Suffice to say, and even though not the first crime of it’s kind in Canada, it was by far the most sensational and as such reverberated throughout the land from coast-to-coast.

It was this consequential or collateral impact upon which I based my Lessons in mistrust post.  Besides excusing the somewhat self-indulgent sharing of the letter 15 years later, I hope that you enjoy reading it.

from the July 1995 issue of MacLeans magazine letter Lessons in mistrust by Jon Hansen

It was only recently that I began to understand the wider impact of these horrible crimes for which Paul Bernardo is being tried.

Returning from an evening out with my wife, we came across a young woman (mid- to late teens) walking her dog.  Because it appeared to be of a similar breed to our own dog, we stopped the car to ask her if it in fact was the same.

With noticeable trepidation, she said yes and quickly moved on.

At that moment, it dawned on me that this young girl’s faith in the decency of a fellow human being was gone.

It made me recall a time when I was eight or nine years old and had bought a large chocolate ice-cream cone.
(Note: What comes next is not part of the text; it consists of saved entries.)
DFT results

LDA on r2SCAN geometries gives shear displacement of 1/2[11̄0] across the (111) slip plane in boron arsenide [F4̄3m, cubic] (shuffle plane, 3% compression along the slip-plane normal, work done against that constant stress included) (remark: not checked against measurements) an unstable stacking fault energy γ_usf with in-plane relaxation also allowed of 2949 mJ/m².

LDA on r2SCAN geometries predicts that [100](011) slip in tungsten [Pm3̄n, cubic] (d = 0.89 Å between the atomic planes on either side of the cut) (remark: not checked against measurements) has an unstable stacking fault energy γ_usf with in-plane relaxation also allowed of 2523 mJ/m².

LDA on r2SCAN geometries gives shear displacement of 1/2[11̄0] across the (111) slip plane in trinickel silicide [Pm3̄m, cubic] (d = 2.00 Å between the atomic planes on either side of the cut) (remark: not checked against measurements) an unstable SFE with out-of-plane relaxation only of 1111 mJ/m² and a GSFE at full slip (normal relaxation only) of 739 mJ/m².

r2SCAN predicts that shear displacement of 1/2[11̄0] across the (111) slip plane in aluminum antimonide [F4̄3m, cubic] (shuffle set, 3% tensile strain normal to the slip plane, including work against the constant normal stress) (remark: not checked against measurements) has an unstable SFE with out-of-plane relaxation only of 1011 mJ/m², a u_max/u_slip on the γ-line, with relaxation only perpendicular to the slip plane of 0.5 and a τ_max (relaxed only along the normal) of 7.80 GPa.

LDA on r2SCAN geometries predicts that shear displacement of 1/2[11̄0] across the (110) slip plane in boron phosphide [F4̄3m, cubic] (remark: not checked against measurements) has an unstable SFE with out-of-plane relaxation only of 4831 mJ/m².

LDA on r2SCAN geometries gives shear displacement of 1/2[11̄0] across the (111) slip plane in scandium mononitride [Fm3̄m, cubic] (remark: not checked against measurements) an unstable SFE with out-of-plane relaxation only of 2946 mJ/m².

r2SCAN predicts that shear displacement of 1/3[1̄1̄23] across the (112̄2) slip plane in indium(III) phosphide [P6₃mc, hexagonal] (d = 1.33 Å between the atomic planes on either side of the cut) (remark: not checked against measurements) has an unstable SFE with out-of-plane relaxation only of 1602 mJ/m², a u_max/u_slip on the γ-line, with relaxation only perpendicular to the slip plane of 0.75 and a τ_max (relaxed only along the normal) of 13.94 GPa.

RPBE on r2SCAN geometries predicts that slip by 1/2[110] on (001) in TaC [Fm-3m] (remark: not checked against measurements) has an unstable SFE with out-of-plane relaxation only of 2223 mJ/m².

HSE06 on r2SCAN geometries gives shear displacement of 1/2[11̄0] across the (111) slip plane in silicon [Fd3̄m, cubic] (shuffle set, 3% tensile strain normal to the slip plane, including work against the constant normal stress) (remark: not checked against measurements) an unstable SFE with out-of-plane relaxation only of 1953 mJ/m².

LDA on r2SCAN geometries gives shear displacement of 1/2[11̄1] across the (110) slip plane in molybdenum disilicide [I4/mmm, tetragonal] (interplanar spacing at the slip plane 2.28 Å, 2% biaxial compressive strain in the slip plane) (remark: not checked against measurements) an unstable SFE with out-of-plane relaxation only of 2520 mJ/m².

PBEsol on r2SCAN geometries predicts that shear displacement of 1/2[11̄0] across the (111) slip plane in indium(III) arsenide [F4̄3m, cubic] (shuffle set, p = 10×10²⁰ cm⁻³) (remark: not checked against measurements) has an unstable SFE with out-of-plane relaxation only of 713 mJ/m².

r2SCAN predicts that [010](101) slip in nickel germanide [Pnma, orthorhombic] (interplanar spacing at the slip plane 1.47 Å, lattice parameters b < a < c) (remark: not checked against measurements) has an unstable SFE with out-of-plane relaxation only of 1259 mJ/m², a u_max/u_slip on the γ-line, with relaxation only perpendicular to the slip plane of 0.5 and a τ_max (relaxed only along the normal) of 10.96 GPa.

LDA on r2SCAN geometries predicts that [010](001) slip in palladium monosilicide [Pnma, orthorhombic] (interplanar spacing at the slip plane 0.88 Å, lattice parameters b < a < c) (remark: not checked against measurements) has an unstable stacking fault energy γ_usf with in-plane relaxation also allowed of 1270 mJ/m².

HSE06 on r2SCAN geometries predicts that slip by 1/3[2-1-10] on (0001) in GaP [P63mc] (in the shuffle set) (remark: not checked against measurements) has an unstable SFE with out-of-plane relaxation only of 1606 mJ/m².

r2SCAN predicts that slip by 1/2[1-10] on (111) in AlP [F-43m] (in the shuffle set) (remark: not checked against measurements) has an unstable SFE with out-of-plane relaxation only of 1409 mJ/m², a u_max/u_slip on the γ-line, with relaxation only perpendicular to the slip plane of 0.5 and a τ_max (relaxed only along the normal) of 12.15 GPa.

PBEsol on r2SCAN geometries predicts that slip by 1/2[1-10] on (110) in ZnSe [F-43m] (remark: not checked against measurements; the true top may lie between two points) has an unstable stacking fault energy γ_usf with in-plane relaxation also allowed of 782 mJ/m².

RPBE on r2SCAN geometries gives shear displacement of 1/3[1̄1̄23] across the (112̄2) slip plane in zirconium [P6₃/mmc, hexagonal] (remark: not checked against measurements) an unstable SFE with out-of-plane relaxation only of 960 mJ/m².

r2SCAN gives shear displacement of 1/2[11̄0] across the (111) slip plane in aluminum arsenide [F4̄3m, cubic] (shuffle set) (remark: not checked against measurements) an unstable SFE with out-of-plane relaxation only of 1260 mJ/m², a u_max/u_slip on the γ-line, with relaxation only perpendicular to the slip plane of 0.5 and a τ_max (relaxed only along the normal) of 10.50 GPa.

HSE06 on r2SCAN geometries predicts that shear displacement of 1/3[1̄1̄23] across the (112̄2) slip plane in cadmium sulphide [P6₃mc, hexagonal] (d = 1.34 Å between the atomic planes on either side of the cut) (remark: not checked against measurements) has an unstable stacking fault energy γ_usf with in-plane relaxation also allowed of 857 mJ/m².

r2SCAN gives shear displacement of 1/6[112̄] across the (111) slip plane in zinc telluride [F4̄3m, cubic] (glide set, p = 2×10²⁰ cm⁻³) (remark: not checked against measurements) an unstable SFE with out-of-plane relaxation only of 577 mJ/m², a u_max/u_slip on the γ-line, with relaxation only perpendicular to the slip plane of 0.5, a τ_max (relaxed only along the normal) of 7.77 GPa and a GSFE at full slip (normal relaxation only) of 21.7 mJ/m².

PBEsol on r2SCAN geometries gives [100](011) slip in tungsten disilicide [I4/mmm, tetragonal] (slip between atomic layers 0.96 Å apart, 3% compression along the plane normal, energies as enthalpies at fixed normal stress) (remark: not checked against measurements) an unstable SFE with out-of-plane relaxation only of 2706 mJ/m².

RPBE on r2SCAN geometries gives shear displacement of 1/3[21̄1̄0] across the (011̄1) slip plane in hafnium diboride [P6/mmm, hexagonal] (d = 1.43 Å between the atomic planes on either side of the cut) (remark: not checked against measurements) an unstable SFE with out-of-plane relaxation only of 3870 mJ/m².

PBEsol on r2SCAN geometries predicts that shear displacement of 1/2[11̄0] across the (111) slip plane in cobalt disilicide [Fm3̄m, cubic] (slip between atomic layers 1.54 Å apart, 3% compression along the plane normal, energies as enthalpies at fixed normal stress) (remark: not checked against measurements) has an unstable stacking fault energy γ_usf with in-plane relaxation also allowed of 1195 mJ/m².

r2SCAN gives slip by 1/3[11-20] on (0001) in TiB2 [P6/mmm] (between atomic planes 1.61 Å apart) (remark: not checked against measurements) an unstable SFE with out-of-plane relaxation only of 3774 mJ/m², a u_max/u_slip on the γ-line, with relaxation only perpendicular to the slip plane of 0.5 and a τ_max (relaxed only along the normal) of 44.35 GPa.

Before I tasted it, it fell from my hands upside down on the roadway.  No sooner had the tears begun to well up in my eyes, than a man I had never seen before took pity on my plight and gave me another quarter (to buy another cone).

I will never forget his act of kindness, but I couldn’t help but think that if this had occurred today, I, like the young girl, would have been taught to mistrust the actions and intentions of any stranger, no matter how harmless.

This is the tragedy of our children’s world.